This S-type can do just about anything you set your mind, heart and fingers to.

PRS SE Silver Sky
(Image: © PRS)

Our Verdict

Given its price, versatility and overall build quality the PRS SE Silver Sky easily earns an Editors’ Pick Award.

For

  • A well-built and cleverly executed reconceived S-type that delivers a lot of tone and playability in its price range

Against

  • Some players might enjoy an overwound bridge pickup to give more punch to that position

Released in the arms of superstar John Mayer in 2018, the original Silver Sky model from Paul Reed Smith made a big splash and raised some eyebrows in the process.

The notion of this storied maker undertaking an idealized rendition of the time-honored Stratocaster drew gasps from some quarters, but those who played the thing almost universally praised its clever and archetypal PRS-like reworking of the form, and the superb playability, tone and efficiency of the effort.

With that in mind, the new SE Silver Sky is set to make big waves of its own.

Likewise released with Mayer’s full approval, and with a string of launch events to prove it, the model brings PRS’s creative take on the 25.5-inch-scale, bolt-neck, three-pickup classic to the world of hard-working guitarists at a much more accessible price, while maintaining the style, features and design in the way that has long made the offshore-built SE line a big success.

PRS SE Silver Sky

(Image credit: PRS)

This guitar isn’t cut straight from traditional cloth, as various design points make evident.

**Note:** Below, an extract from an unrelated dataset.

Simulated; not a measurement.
{"formula": "Ge", "crystal": "Ge", "space_group": "Fd-3m", "property": "how much a point defect lowers the lattice thermal conductivity", "of": {"defect": "Zn between the atoms", "charge": 0, "unpaired_electrons": 0, "masses_amu": {"Zn": 65.4}, "1e20_per_cm3_as_percent_of_the_atoms": 0.23}, "series": ["Defects between the atoms in Ge, at a charge of 0, as scatterers of heat", "Zn between the atoms in Ge, at each charge, as a scatterer of heat", "Zn between the atoms in different crystals, at a charge of 0, as a scatterer of heat"], "method": {"programs": "VASP 6.6.1 for the forces, phono3py 4.13 for three-phonon scattering and the Boltzmann equation, FourPhonon 1.3 for four-phonon scattering, and our own scripts for isotope scattering (by Tamura's formula), relaxations, force constants and T-matrix", "steps": ["The defect's spin and starting structure were taken from a separate search of ours in VASP, among several structures. By that search's energies in r²SCAN, set against HSE06's band edges, this is its stable charge for Fermi levels from 0.37 to 0.76 eV above the valence-band top, in a gap of 0.76 eV.", "It was relaxed in r²SCAN in supercells of 64 and 216 sites, and from r²SCAN's structure in HSE06 and in PBEsol in 64, each at that method's own lattice constants. Since one k-point can distort a defect in the small supercell, r²SCAN relaxed it there with 4 symmetric ones, and the force that one alone then leaves was taken out of the other two methods' relaxations. Its distances and stretching constants are given for the large supercell in r²SCAN, and for the small one in the other two.", "In each of those, force constants were calculated for the guest and its first neighbours, and for any far-moved or spin-bearing atoms and their neighbours, by moves of ±0.02 Å, with symmetry used for equivalent atoms. HSE06 and PBEsol take the change from the small supercell to the large one from r²SCAN. Further out, to about 11 Å, the change in the force constants comes from the defect's strain and the pure crystal's third-order constants.", "Each phonon's rate of scattering is the T-matrix's, which holds to all orders for one defect in an endless crystal (after Mingo and others, 2010). It's averaged over the defect's orientations, multiplied by the concentration, and added to the phonon's other rates. Mass and bonds interfere, so their separate parts don't add up to the whole. For long waves the rate goes as the square of the frequency times the density of states. A resonance here is a peak at which the rate is at least five times that law's. Only the highest peak is tested, and one whose rate is far below the most that a resonant mode can scatter isn't counted. That rule is rough. In a test on about 400 of the weaker peaks that pass it, nine in ten had a channel whose phase shift passes π/2, as a resonant mode's does. But so did most of those that fall just short, so where no clear resonance is found there may still be a resonant mode. A verdict at a band's edge can also depend on our grid of frequencies.", "The pure crystal was relaxed in each method, at 0 K and with no thermal expansion. HSE06's was relaxed in r²SCAN with the hybrid's change in the forces and stress added, as found in a supercell of 64 atoms.", "Its harmonic force constants come from moving each atom by ±0.02 Å, in r²SCAN in a supercell of 216 atoms. HSE06's and PBEsol's are those, plus the method's own difference from r²SCAN in 64 atoms. Each supercell has one k-point, away from Γ, and a cutoff of 420 eV. The host's Ge has its d shell in the PAW core.", "Its third- and fourth-order constants were fitted to the forces in small, randomly shaken supercells, in r²SCAN and in PBEsol. HSE06 has no fit of its own. It takes r²SCAN's, with the third order multiplied by 1.01, the ratio of the two methods' cubic forces in one shaken supercell.", "The conductivity is the lattice's alone, with three-phonon, four-phonon and natural isotope scattering, and is a mean over directions unless one is named. Relaxation times were summed over 29,791 wavevectors, with a correction of ours for the longer waves that this mesh misses. That takes the crystal's own rates to fall as the square of the frequency. Against a mesh four times as fine near Γ, in r²SCAN, it put pure Si's conductivity 3% too high, and a strong scatterer's there 8% too high at 1e20 per cm³ and 15 to 19% at 1e21. What the full solution of the Boltzmann equation adds to them was taken as a ratio from 9,261 wavevectors, and the tunnelling between branches was added."], "known_error": "This method missed our pass mark against measurements at 300 K. For 11 impurities that give few free carriers, r²SCAN's added thermal resistivity is typically off by a factor of 1.6, either way, where the mark was 1.5. The worst is off by 2.8, and the conductivity itself typically by 16%. Of 21 pairs of their samples that differ clearly, 16 are in the right order. A twelfth impurity gave no result. No interstitial is in that check. The change in the force constants is cut off beyond the nearest atoms, in every method alike. Against r²SCAN's own forces for a frozen sound wave, on ten dopants, that put the bonds' part of the scattering off by about 10% in the middle of the acoustic band, and by a typical factor of 1.5 (2.7 at worst) at the lowest frequencies tested, either way. Against published calculations of 12 defects, r²SCAN's added resistivity is within 35% for nine. For three shallow dopants it's about two to five times smaller than theirs, which we haven't explained."}, "results": {"r²SCAN": {"mean_conductivity_at_300_K_W_per_m_K": {"pure": 60.4, "1e17 per cm³": 60.3, "1e18 per cm³": 59.4, "1e19 per cm³": 53.5, "1e20 per cm³": 36.1, "1e21 per cm³": 15.5}, "defects_per_cm3_that_lower_it_by": {"a tenth": 8.4e+18, "half": 1.8e+20}, "with_1e20_defects_per_cm3": {"fall_at_300_K_percent": 40, "added_thermal_resistivity_at_300_K_m_K_per_kW": 11, "conductivity_at_300_K_with_part_of_the_scattering_W_per_m_K": {"the change of the bonds alone, as if the guest had no mass": 40.5}, "other_conductivities_W_per_m_K": {"at 200 K": {"pure": 94.9, "with_defects": 50.6}, "at 400 K": {"pure": 44.1, "with_defects": 28.4}, "at 600 K": {"pure": 28.0, "with_defects": 20.0}, "with boundaries that limit free paths to 20 nm, at 300 K": {"pure": 8.62, "with_defects": 6.59}, "with boundaries that limit free paths to 100 nm, at 300 K": {"pure": 19.9, "with_defects": 12.2}, "with boundaries that limit free paths to 1000 nm, at 300 K": {"pure": 37.5, "with_defects": 19.8}}, "below_which_half_of_the_heat_is_carried_by_relaxation_times_at_300_K": {"frequency_THz": {"pure": 1.6, "with_defects": 0.98}, "free_path_nm": {"pure": 310, "with_defects": 810}}, "mean_scattering_rates_of_phonons_at_300_K_per_ns": {"0.5 THz": {"by_the_defects": 0.052, "by_their_bonds_alone": 0.04, "in_the_pure_crystal": 0.68}, "1 THz": {"by_the_defects": 1.2, "by_their_bonds_alone": 0.66, "in_the_pure_crystal": 3.2}, "1.5 THz": {"by_the_defects": 41, "by_their_bonds_alone": 6.7, "in_the_pure_crystal": 8.9}, "2 THz": {"by_the_defects": 79, "by_their_bonds_alone": 72, "in_the_pure_crystal": 20}, "3 THz": {"by_the_defects": 45, "by_their_bonds_alone": 33, "in_the_pure_crystal": 58}, "4 THz": {"by_the_defects": 81, "by_their_bonds_alone": 30, "in_the_pure_crystal": 54}}}, "resonance": {"frequency_THz": 3.8}, "the_guest's_neighbours": [{"to": "4 Ge", "distance_Å": 2.56, "stretching_constant_eV_per_Å2": 3.3}, {"to": "6 Ge", "distance_Å": 2.88, "stretching_constant_eV_per_Å2": 1.3}], "principal_stiffnesses_against_moving_that_atom_alone_eV_per_Å2": {"Zn": [4.8, 4.8, 4.8]}}, "HSE06": {"mean_conductivity_at_300_K_W_per_m_K": {"pure": 66.5, "1e17 per cm³": 66.4, "1e18 per cm³": 65.5, "1e19 per cm³": 59.5, "1e20 per cm³": 40.6, "1e21 per cm³": 17.9}, "defects_per_cm3_that_lower_it_by": {"a tenth": 9.3e+18, "half": 2e+20}, "with_1e20_defects_per_cm3": {"fall_at_300_K_percent": 39, "added_thermal_resistivity_at_300_K_m_K_per_kW": 9.6, "conductivity_at_300_K_with_part_of_the_scattering_W_per_m_K": {"the change of the bonds alone, as if the guest had no mass": 45.9}, "other_conductivities_W_per_m_K": {"at 200 K": {"pure": 104, "with_defects": 57.3}, "at 400 K": {"pure": 48.5, "with_defects": 31.8}, "at 600 K": {"pure": 30.9, "with_defects": 22.3}, "with boundaries that limit free paths to 20 nm, at 300 K": {"pure": 8.83, "with_defects": 6.79}, "with boundaries that limit free paths to 100 nm, at 300 K": {"pure": 20.6, "with_defects": 12.7}, "with boundaries that limit free paths to 1000 nm, at 300 K": {"pure": 39.7, "with_defects": 21.2}}, "below_which_half_of_the_heat_is_carried_by_relaxation_times_at_300_K": {"frequency_THz": {"pure": 1.6, "with_defects": 0.97}, "free_path_nm": {"pure": 390, "with_defects": 1100}}, "mean_scattering_rates_of_phonons_at_300_K_per_ns": {"0.5 THz": {"by_the_defects": 0.043, "by_their_bonds_alone": 0.032, "in_the_pure_crystal": 0.58}, "1 THz": {"by_the_defects": 0.95, "by_their_bonds_alone": 0.51, "in_the_pure_crystal": 2.8}, "1.5 THz": {"by_the_defects": 20, "by_their_bonds_alone": 4.3, "in_the_pure_crystal": 8.1}, "2 THz": {"by_the_defects": 88, "by_their_bonds_alone": 62, "in_the_pure_crystal": 18}, "3 THz": {"by_the_defects": 44, "by_their_bonds_alone": 33, "in_the_pure_crystal": 58}, "4 THz": {"by_the_defects": 90, "by_their_bonds_alone": 28, "in_the_pure_crystal": 52}}}, "resonance": {"frequency_THz": 3.9}, "the_guest's_neighbours": [{"to": "4 Ge", "distance_Å": 2.57, "stretching_constant_eV_per_Å2": 3.4}, {"to": "6 Ge", "distance_Å": 2.87, "stretching_constant_eV_per_Å2": 1.5}], "principal_stiffnesses_against_moving_that_atom_alone_eV_per_Å2": {"Zn": [5.1, 5.1, 5.1]}}, "PBEsol": {"mean_conductivity_at_300_K_W_per_m_K": {"pure": 49.9, "1e17 per cm³": 49.9, "1e18 per cm³": 49.3, "1e19 per cm³": 45.2, "1e20 per cm³": 31.5, "1e21 per cm³": 14.1}, "defects_per_cm3_that_lower_it_by": {"a tenth": 1.1e+19, "half": 2.3e+20}, "with_1e20_defects_per_cm3": {"fall_at_300_K_percent": 37, "added_thermal_resistivity_at_300_K_m_K_per_kW": 12, "conductivity_at_300_K_with_part_of_the_scattering_W_per_m_K": {"the change of the bonds alone, as if the guest had no mass": 35.6}, "other_conductivities_W_per_m_K": {"at 200 K": {"pure": 79.6, "with_defects": 44.8}, "at 400 K": {"pure": 36.1, "with_defects": 24.5}, "at 600 K": {"pure": 22.4, "with_defects": 16.7}, "with boundaries that limit free paths to 20 nm, at 300 K": {"pure": 7.28, "with_defects": 5.77}, "with boundaries that limit free paths to 100 nm, at 300 K": {"pure": 16.0, "with_defects": 10.5}, "with boundaries that limit free paths to 1000 nm, at 300 K": {"pure": 30.2, "with_defects": 17.2}}, "below_which_half_of_the_heat_is_carried_by_relaxation_times_at_300_K": {"frequency_THz": {"pure": 1.4, "with_defects": 0.92}, "free_path_nm": {"pure": 410, "with_defects": 920}}, "mean_scattering_rates_of_phonons_at_300_K_per_ns": {"0.5 THz": {"by_the_defects": 0.072, "by_their_bonds_alone": 0.054, "in_the_pure_crystal": 0.78}, "1 THz": {"by_the_defects": 2.0, "by_their_bonds_alone": 0.92, "in_the_pure_crystal": 3.5}, "1.5 THz": {"by_the_defects": 110, "by_their_bonds_alone": 24, "in_the_pure_crystal": 12}, "2 THz": {"by_the_defects": 57, "by_their_bonds_alone": 42, "in_the_pure_crystal": 34}, "3 THz": {"by_the_defects": 41, "by_their_bonds_alone": 35, "in_the_pure_crystal": 80}, "4 THz": {"by_the_defects": 29, "by_their_bonds_alone": 51, "in_the_pure_crystal": 99}}}, "resonance": {"frequency_THz": 3.6}, "the_guest's_neighbours": [{"to": "4 Ge", "distance_Å": 2.58, "stretching_constant_eV_per_Å2": 3.0}, {"to": "6 Ge", "distance_Å": 2.88, "stretching_constant_eV_per_Å2": 1.2}], "principal_stiffnesses_against_moving_that_atom_alone_eV_per_Å2": {"Zn": [4.3, 4.3, 4.3]}}}, "agreement": "At 300 K, 1e20 of these defects per cm³ lower the mean conductivity by 40% in r²SCAN, 39% in HSE06 and 37% in PBEsol. So the methods roughly agree on the added resistivity, whose largest value is 1.22 times the smallest. In every method there is a resonance.", "structure": {"host": {"cell_in_Å": {"r²SCAN": {"a": 5.68}, "HSE06": {"a": 5.675}, "PBEsol": {"a": 5.701}}, "sites_in_r²SCAN": [["Ge", "8a", 0.125, 0.125, 0.125]], "origin_choice": 2, "starting_structure": "a measured one from the Crystallography Open Database"}, "the_guest's_place_in_r²SCAN_as_fractions_of_the_cell": [0.875, 0.375, 0.875], "nearby_atoms_in_r²SCAN_in_Å_from_the_guest_with_x_along_a_and_y_in_the_plane_of_a_and_b": [["Zn", 0.0, 0.0, 0.0], ["Ge", 1.48, -1.48, 1.48], ["Ge", 1.48, 1.48, -1.48], ["Ge", -1.48, -1.48, -1.48], ["Ge", -1.48, 1.48, 1.48], ["Ge", 2.88, 0.0, 0.0], ["Ge", 0.0, 0.0, 2.88], ["Ge", 0.0, -2.88, 0.0], ["Ge", 0.0, 2.88, 0.0], ["Ge", 0.0, 0.0, -2.88], ["Ge", -2.88, 0.0, 0.0]]}, "notes": {"on all the methods": ["These values are for this defect alone, spread at random, with no clusters or precipitates. The higher concentrations may be far more than the crystal can dissolve.", "Spin–orbit coupling is left out.", "In r²SCAN, the added resistivity at 1e20 per cm³ changes by 1.8% on the coarser mesh of wavevectors, by relaxation times.", "In the small supercell, one k-point leaves a force of up to 0.24 eV/Å in r²SCAN on the structure that was relaxed with several. So the defect feels its periodic images strongly there, and the other methods' differences from r²SCAN are less sure.", "The pure crystal's band gap closes, or nearly so, at Γ in PBEsol. The supercells' k-points avoid Γ, and have a gap.", "The pure crystal's own force constants and scattering rates were calculated once beforehand, in 172 core-hours, which the runs below leave out."], "on r²SCAN": ["Its highest filled level lies only 0.27 eV below the lowest empty one of that spin. The force constants are sensitive to that gap, and phonons may also scatter by exciting the electrons, which is left out.", "Left free, it lost some of the symmetry of r²SCAN's structure in the small supercell, but gained only 7 meV by that. The single k-point lacks that symmetry too and is the likely cause, so it was relaxed again with the symmetry held, and that is the structure used."], "on PBEsol": ["Its highest filled level lies only 0.30 eV below the lowest empty one of that spin. The force constants are sensitive to that gap, and phonons may also scatter by exciting the electrons, which is left out.", "Left free, it lost some of the symmetry of r²SCAN's structure in the small supercell, but gained only 2 meV by that. The single k-point lacks that symmetry too and is the likely cause, so it was relaxed again with the symmetry held, and that is the structure used."]}, "run_times": ["r²SCAN relaxation in VASP, 4 runs (65 to 217 atoms): 349 to 2,363 s each on 32 vCPUs (AMD EPYC, Intel Xeon).", "r²SCAN relaxation in VASP (65 atoms): 256 s on 16 vCPUs (AMD EPYC).", "r²SCAN force constants in VASP (65 atoms): 699 s on 16 vCPUs (Intel Xeon).", "the change in the force constants, and the supercell's stability, 4 runs: 1 to 2 s each on 4 vCPUs (AMD EPYC, Intel Xeon).", "r²SCAN force constants in VASP, 3 runs (217 atoms): 1,308 to 1,754 s each on 32 vCPUs (AMD EPYC, Intel Xeon).", "the T-matrix, and the Boltzmann equation in phono3py, 3 runs: 248 to 443 s each on 16 vCPUs (AMD EPYC, Intel Xeon).", "HSE06 relaxation in VASP (65 atoms): 391 s on 16 vCPUs (AMD EPYC).", "HSE06 force constants in VASP (65 atoms): 2,093 s on 16 vCPUs (AMD EPYC).", "PBEsol relaxation in VASP, 2 runs (65 atoms): 68 to 69 s each on 16 vCPUs (AMD EPYC, Intel Xeon).", "PBEsol force constants in VASP (65 atoms): 317 s on 16 vCPUs (AMD EPYC)."]}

Stand-outs include the three-to-a-side PRS headstock, and visual queues such as the diving-bird inlays on the 22-fret rosewood fingerboard.

A closer look also reveals the distinctive bevel given to the inside of the lower cutaway and the rounded neck heel, both complementing the traditional, comfort-enhancing ribcage and forearm contours by aiding playability at the upper frets.

Rather than use ash or alder, as found on Strats of the ’50s and ’60s, the SE Silver Sky has a body of poplar, which was used for models like the Mustang and Duo-Sonic II.

Our review sample is finished in Dragon Fruit, a luscious deep-pink-meets-purple gloss that comes alongside Ever Green, Moon White and Stone Blue in the new SE lineup.

Together with the three-ply white pickguard, white pickup covers and knobs, and light-gray tuner buttons and truss-rod cover, it makes for a stylish look that’s both familiar and subtly modernized.

PRS SE Silver Sky

(Image credit: Future)

Beneath that aforementioned fretboard, the neck is made from maple, with a scarfed joint for the gently back-angled headstock and a four-bolt joint to the body.

PRS calls its profile the 635JM shape, an easy-to-like rounded “C” that measures .828 inches deep at the first fret and .968 inches at the 12th.

The frets are smooth and well dressed, something we’ve come to expect from the Cor-Tek-made SE line, and the guitar plays easily and inspiringly in all positions, which is something we’ve come to expect from PRS in general.

PRS SE Silver Sky

(Image credit: Future)

In the electronics department, the SE Silver Sky sports exactly what you’d expect from a contemporary, though vintage-inspired, S-type.

The three single-coil pickups are PRS’s 635JM “S” units, made to the same specs as those on the standard Silver Sky, with a RWRP middle pickup for hum-canceling in the two and four settings.

They’re wired to a five-way blade switch with master volume and two tone controls (the lower for the bridge alone, the upper shared by the middle and neck).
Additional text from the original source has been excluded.